HP to Slash 6,000 Roles as Memory Prices Spike and the AI Transition Bites


After Microsoft trimmed thousands of roles throughout this year, HP is now preparing one of its largest workforce reductions in years. Here, we are discussing the potential for slashing 6,000 jobs as the company battles rising component costs, shaky demand, and a wobbly outlook for fiscal 2026.

HP says the planned layoffs, representing as much as 10% of its global staff, are part of a multi-year restructuring roadmap that runs through 2028. The company is trying to pull back at least $1 billion in annual expenses as memory prices spike and new U.S. trade rules inflate operating costs far faster than anticipated.

Despite posting a 4% bump in quarterly revenue to $14.65 billion and modest net income growth to $795 million, investors are unsure about it. HP reportedly expects FY26 EPS of $2.90–$3.20, below the market’s $3.33 projection.
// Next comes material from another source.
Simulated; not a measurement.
{"formula": "K2TcI6", "space_group": "P2_1/c", "property": "relaxed structure and formation energy", "method": {"name": "r²SCAN+rVV10", "program": "our DFT code", "known_error": "On compounds with a large volume per atom in our tests, it missed measured formation enthalpies by 0.06 eV per atom and volumes by 1.7% on average. Its competing phases and elements may have used one too. Put on one zero, their energies agreed within 0.13 meV per atom in nine of ten, but about one magnetic run in fifty ended in another state."}, "notes": ["The values with spin–orbit coupling rest on a further run, with no atom moved and the spins started along c. All the others leave it out. In our tests on six compounds, our DFT code and VASP differed by 0.01 eV per atom on average in the coupling's effect on the formation energy.", "The hull is built from a list of measured and predicted phases of these elements, in the same method. Most of those were relaxed by a learned potential and then loosely by DFT, which in a few left the potential's cell as it was.", "In our tests the cohesive energies of 22 transition metals missed by 0.4 eV per atom on average, and a compound carries its elements' errors in proportion.", "The density takes Tc's mass number as 98.", "A label such as I1 counts that element's sites, in the structure's order.", "The formation energy is relative to bcc K, hcp Tc and solid I₂.", "Technetium has no stable isotope, so this crystal is radioactive.", "Without a U, the gap in r²SCAN+rVV10 of a compound with moments on an open d shell can be several times too narrow.", "With spin–orbit coupling a gap in r²SCAN+rVV10 is usually too narrow, so it needn't be nearer the real one than the gap without.", "r²SCAN+rVV10 can choose the wrong magnetic order, or give one to a crystal that really has none."], "caution": "Some of these results are doubtful; see the notes after them.", "structure": {"cell": {"a": 7.715, "b": 7.965, "c": 13.52, "beta": 124.19}, "sites": [["K", "4e", 0.2777, 0.0705, 0.7508], ["Tc", "2a", 0, 0, 0], ["I", "4e", 0.1696, 0.501, 0.7408], ["I", "4e", 0.2216, 0.7128, 0.0288], ["I", "4e", 0.3259, 0.1943, 0.0361]], "relaxed_in": "r²SCAN+rVV10", "before_relaxation": {"source": "a measured one from the Crystallography Open Database", "space_group": "P2_1/c", "cell": {"a": 7.8, "b": 7.846, "c": 13.73, "beta": 124.23}, "sites": [["K", "4e", 0.2666, 0.0405, 0.7513], ["Tc", "2a", 0, 0, 0], ["I", "4e", 0.1899, 0.5028, 0.738], ["I", "4e", 0.2199, 0.7177, 0.0187], ["I", "4e", 0.3064, 0.2026, 0.0252]]}}, "values": {"formation_energy_eV_per_atom": -0.9, "energy_above_hull_meV_per_atom": 0, "cohesive_energy_eV_per_atom": 2.81, "band_gap_eV": 1.35, "gap_is_direct": true, "least_direct_gap_eV": 1.35, "density_g_per_cm3": 4.53, "volume_Å3_per_atom": 38.18, "magnetic_order": "antiferromagnetic", "kind_of_order_is_decided_in_this_method": true, "net_moment_μB_per_formula_unit": 0.0, "formation_energy_with_spin_orbit_eV_per_atom": -0.887, "band_gap_with_spin_orbit_eV": 1.07, "dimensions_of_bonding": 3, "is_polar": false, "nearest_neighbours_Å": {"Tc–I": 2.74, "K–I": 3.49}, "neighbours": {"K": "9 I at 3.49 to 4.24 Å [1 more I at 4.60 Å]", "Tc": "6 I (2 at 2.74 and 4 at 2.75 Å) [TcI₆ octahedron]", "I1": "1 Tc at 2.74 Å and 3 K (1 at 3.51, 1 at 3.56 and 1 at 4.24 Å)", "I2": "1 Tc at 2.75 Å and 3 K (1 at 3.58, 1 at 3.72 and 1 at 3.75 Å)", "I3": "1 Tc at 2.75 Å and 3 K (1 at 3.49, 1 at 3.65 and 1 at 3.79 Å)"}, "lowest_mixture_of_other_formulas": [{"formula": "TcI4", "space_group": "Pbca", "share_of_atoms": 0.556, "formation_energy_eV_per_atom": -0.215, "structure_is_by_analogy": true}, {"formula": "KI", "space_group": "Fm-3m", "share_of_atoms": 0.444, "formation_energy_eV_per_atom": -1.693, "structure_is_from": "the Materials Project"}], "energy_above_that_mixture_meV_per_atom": -27}, "measured": ["Measured at an unlisted temperature: a = 7.800 Å, b = 7.846 Å, c = 13.730 Å and β = 124.23° (Zhurnal Neorganicheskoi Khimii 32, 2944, 1987; COD 1540333). The relaxed volume is 1.1% smaller. In the measured cell, the relaxed fractional coordinates put every atom within 0.26 Å of its measured place.", "Measured: volume 38.60 Å³/atom (diffraction)."], "notes_on_the_results": {"notes": ["DFT reaches this structure both by itself and after a learned potential has taken the relaxation's first steps. No distortion of lower symmetry was looked for, except any that an order of spins or orbitals brings, so the crystal may be unstable against one.", "An estimate puts this formula's other structure higher. It rests on a stored DFT result in our DFT code's r²SCAN, shifted by a fit to the scale of our DFT code's r²SCAN+rVV10. Only the shift depends on a structure that a learned potential relaxed.", "The band gap is direct, at Γ. The conduction bands are as low at the zone-boundary point k = (0, 0, 0.5), to within 0.01 eV. Here k is in the reciprocal axes of the conventional cell.", "Its band edges weren't searched for again with spin–orbit coupling, so its gap with that may be too wide."]}, "run_times": {"relaxation_and_ground_state": ["Our DFT code, r²SCAN+rVV10 single point, 10 runs (spin-polarised): from 10 s (18 atoms, 18 k-points, light settings) to 34 s (36 atoms, 8 k-points, light settings) on 16 vCPUs (AMD EPYC), summing to 3.1 min.", "Our DFT code, r²SCAN+rVV10 single point (18 atoms, 18 k-points, light settings): 14 s on 4 vCPUs (AMD EPYC).", "Our DFT code, r²SCAN+rVV10 relaxation, 5 runs (18 atoms, spin-polarised): from 19 s (8 k-points, 4 steps) to 2.0 min (36 k-points, 9 steps) on 16 vCPUs (AMD EPYC), summing to 4.4 min.", "Our DFT code, r²SCAN+rVV10 single point with band energies, 4 runs (18 atoms, spin-polarised): from 24 s (12 k-points, bands at 15 k-points) to 82 s (60 k-points, bands at 100 k-points) on 16 vCPUs (AMD EPYC), summing to 3.6 min.", "Our DFT code, r²SCAN+rVV10+SOC single point with band energies (18 atoms, 12 k-points, bands at 15 k-points): 4.4 min on 16 vCPUs (AMD EPYC).", "Together these used 4.2 vCPU-hours."]}}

The print business remains the biggest drag, down by 4%, while PCs held strong with 8% YoY growth to $10.35 billion.

The real pain point HP says is related to components as memory alone has ballooned to 18% of a typical PC’s cost, with prices rising sharply in recent weeks. The surging cost of DRAM is also expected to hike the price of Xbox consoles yet again.

Not to forget, HP laid off an additional 1,000 to 2,000 employees in February as part of a planned restructuring. All that said, HP CEO Enrique Lores is still pushing an AI-first narrative, arguing that HP can embed AI deeper across its product stack and internal workflows.

Big Tech keeps saying AI is the next big opportunity, but for thousands of workers, it’s increasingly becoming the next big layoff trigger.